Re: internet media types and encoding

On Wednesday, April 9, 2003, 12:26:51 PM, Rick wrote:

RJ> From: "Chris Lilley" <chris@w3.org>

>> I really, really want to avoid the situation where an XML file is well
>> formed over the wire but ceases to be well formed when the server or
>> other backend, filesystem-based processor manipulates it because the
>> charset parameter is not present and the encoding declaration is
>> wrong.

RJ> Yes, it is increasingly important. It would be great to deprecate
RJ> text/xml. I don't know whether it will be possible to "stop"
RJ> people or not, but worth a try.

Well clearly you can't stop them by yellong STOP but you can reduce it
greatly just by making clear exactly what the drawbacks are, in
detail.

>> Transcoding proxies do exactly that - make XML documents not well
>> formed. the solution is to stop the dumb proxies breaking documents
>> and if you can't stop them, then just don't use text/xml..

RJ> For a robust system, every layer needs to have 1) formats accurately 
RJ> labelled for the next layer to dispatch and dissect and  2) mechanisms 
RJ> to test that the label is feasible for the data found.

Yes.

RJ> For example, in Internet protocols not only does a packet say "I am UDP" 
RJ> it also provides a checksum that can be used to verify. Above the XML 
RJ> level, not only does an element information set say "I am element x in 
RJ> namespace y" but we also can have a schema to validate it. For robustness, 
RJ> labelling needs to be paired with verification even if the verification is 
RJ> statistical or optional.

RJ> There are a handful of methods typically available for verification 
RJ> (error-detection): notably checksums, parsing and redundant codes.[1] 

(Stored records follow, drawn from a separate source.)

Calculated properties

compound & symmetry & system & theory & remark & result & experiment \\
\hline
Al2B3P4As & R3m & (11-20) surface, 5.2 Å film & HSE06 hybrid DFT & doubtful: the cells may differ in a second way, such as a distortion that only some of them made, so their differences needn't come from the stated change & theoretical smallest direct gap 0.321 eV & - \\
La$_2$CrO$_6$ & C2/c & - & HSE06 hybrid DFT & - & theoretical smallest direct gap 3.567 eV & band gap = 2.39 eV (powder, diffuse reflectance absorption edge) \\
Sc$_2$Te$_3$(11-20) surface & R-3 & film thickness 14.1 Å & DFT (PBEsol) & - & theoretical smallest direct gap 0.344 eV & - \\
Hg$_2$ZnS$_3$(010) surface & Cmc2$_1$ & film thickness 7.0 Å & HSE06 hybrid DFT & - & theoretical smallest direct gap 2.029 eV & - \\
CsPdTe(010) surface & C2/m & film thickness 4.6 Å & HSE06 hybrid DFT & - & theoretical smallest direct gap 1.062 eV & - \\
Y2CI2 & P-3m1 & sheet, 2 layers & HSE06+D3 & - & theoretical smallest direct gap 1.612 eV; hole mass (harmonic mean over directions) 0.346 m_e & - \\
LiAuC2 & P-6m2 & (11-20) surface, 5.6 Å film & DFT (PBEsol) & - & theoretical smallest direct gap 1.354 eV & - \\
BaMgS$_2$(001) surface & Pmmn & film thickness 9.4 Å & r2SCAN meta-GGA & - & theoretical smallest direct gap 2.696 eV & - \\
Ga$_3$Al$_2$PAs$_4$(010) surface & Cm & film thickness 6.0 Å & r2SCAN+D3(BJ)-ATM & - & theoretical smallest direct gap 0.822 eV & - \\
Mg$_2$V$_2$O$_7$(110) surface & C2/m & film thickness 5.0 Å & HSE06 hybrid DFT & - & theoretical smallest direct gap 4.555 eV & - \\
RbZnP(11-20) surface & P-6m2 & film thickness 10.1 Å & SG4 & - & theoretical smallest direct gap 1.167 eV & - \\
Cd5SSeTe3 & #8 & - & HISS & - & theoretical smallest direct gap 1.523 eV; hole mass (harmonic mean over directions) 0.421 m_e & - \\
Li$_2$BaGeO$_4$(100) surface & I-42m & film thickness 8.1 Å & DFT (PBEsol) & - & theoretical smallest direct gap 2.980 eV & - \\
Mo2SSeTe2 & Cm, no. 8 & nanosheet, N = 3 layers & r2SCAN+D3(BJ) & - & theoretical smallest direct gap 1.026 eV & - \\
In$_4$AlN$_5$(010) surface & Cm & film thickness 5.1 Å & HISS & - & theoretical smallest direct gap 1.955 eV & - \\
Bi$_2$SSeI$_2$ & Pm & 2D slab, 1L & HSEsol & - & theoretical smallest direct gap 2.722 eV & - \\
MgBe$_2$S$_3$ & Cc & - & r2SCAN meta-GGA & - & theoretical smallest direct gap 3.860 eV & - \\
ZnSnAsSb & Cc & - & HISS+SOC & - & theoretical smallest direct gap 0.591 eV; hole mass (harmonic mean over directions) 0.076 m_e & - \\
Zn3Se2Te & P63mc & (10-10) surface, 3.5 Å film & HSE06 hybrid DFT & - & theoretical smallest direct gap 2.865 eV & - \\
LuBiO$_4$(010) surface & C2/c & film thickness 5.5 Å & HSE06 hybrid DFT & - & theoretical smallest direct gap 2.896 eV & - \\
AgP$_3$O$_8$ & C2/m & - & HISS & - & theoretical smallest direct gap 6.097 eV & - \\
RhSbSe$_4$ & C2/m & 2D slab, 1L & HSE06+D3 & - & theoretical smallest direct gap 1.605 eV & - \\
Cs2SrSn2S4 & C2/m & (100) surface, 7.9 Å film & HSE06 hybrid DFT & - & theoretical smallest direct gap 2.421 eV & - \\
Al$_2$PSb & I-42d & - & BEEF-vdW & - & theoretical smallest direct gap 1.389 eV & - \\
NaBH$_4$ & P4$_2$/nmc & - & GW (G₀W₀@r2SCAN) & - & theoretical smallest direct gap 9.456 eV & - \\
PbAt$_2$ & R-3m & - & DFT (PBEsol) & - & theoretical smallest direct gap 1.463 eV & - \\
NiAs-type BaO & P63/mmc & (10-10) surface, 13.0 Å film & DFT (PBEsol) & - & theoretical smallest direct gap 1.091 eV & bulk BaO (NaCl type, Fm-3m): smallest direct gap = 3.98 eV (single crystal, 2 K, direct gap at X point) \\
RbLi2SbBr6 & R-3 & - & DFT (PBEsol) & - & theoretical smallest direct gap 2.957 eV & - \\
Hg$_2$Zn$_3$S$_2$Te$_3$(010) surface & Imm2 & film thickness 8.5 Å & r2SCAN meta-GGA & - & theoretical smallest direct gap 0.887 eV & - \\
Sr$_2$NH(10-10) surface & R-3m & film thickness 5.4 Å & GW (G₀W₀@r2SCAN) & - & theoretical smallest direct gap 0.895 eV & - \\
BeP2 & P41212 & (001) surface, 8.5 Å film & HSE06 hybrid DFT & - & theoretical smallest direct gap 2.359 eV & - \\
TiSe(11-20) surface & P-6m2 & film thickness 6.7 Å & HSE06 hybrid DFT & doubtful: the gap is so narrow that the bands may be crossed or inverted & theoretical smallest direct gap 0.120 eV & - \\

RJ> XML 1.0 advanced textual formats by providing a workable labelling
RJ> mechanism for encoding. But we need a verification mechanism too:--
RJ> when we go up the protocol stacks XML is somewhat of a weak link.

xml:md5 ?

RJ> For encoding error-detection, XML 1.1 takes one small step backwards 
RJ> (by opening up the characters used in names) but then takes a very large 
RJ> step forwards (by not allowing most C1 control characters directly). 
RJ> (The C1 controls are roughly U+0080-U+009F: reserving these is enough
RJ> to detect many common encoding errors, in particular mislabelling
RJ> character sets --such as Big 5 or Win 1252 "ANSI"-- as ISO 8859-1.)

I hear you. There was a talk at XML 2002 USA where some guy was
talking about compression for XML messages, and giving statistics of
entropy and so on to show how much redundancy had been removed (using
XMill with considerable schema-based fine tuning knowledge of the
data types of attributes to get the best compression). I pointed out
that this reduction in message size came at a cost in terms of being
able to detect, and correct for, errors which might be useful in a
noisy communications link such as a battlefield.

RJ> It is not enough to huff and puff...oops...deprecate text/xml! In
RJ> concert with deprecation XML needs to reserve enough redundant
RJ> Unicode code points in critical unused areas so that XML
RJ> processers can detect as many character- encoding-labelling errors
RJ> as they can. This is also true with application/xml*.

Detect, or correct?

RJ> I hope the TAG will encourage the XML Core WG to improve and not
RJ> dump the C1 restrictions proposed in XML 1.1.

I wasn't aware that it was in danger of being dumped.

Its abundantly clear that all versions of Unicode from 1.0 to 4.0beta
have said and continue to say that 80 to 9F are control codes, not
printable characters (and further, they say what codes they are and
none of them have any business being in a markup language).

-- 
 Chris                            mailto:chris@w3.org

Received on Wednesday, 9 April 2003 16:11:45 UTC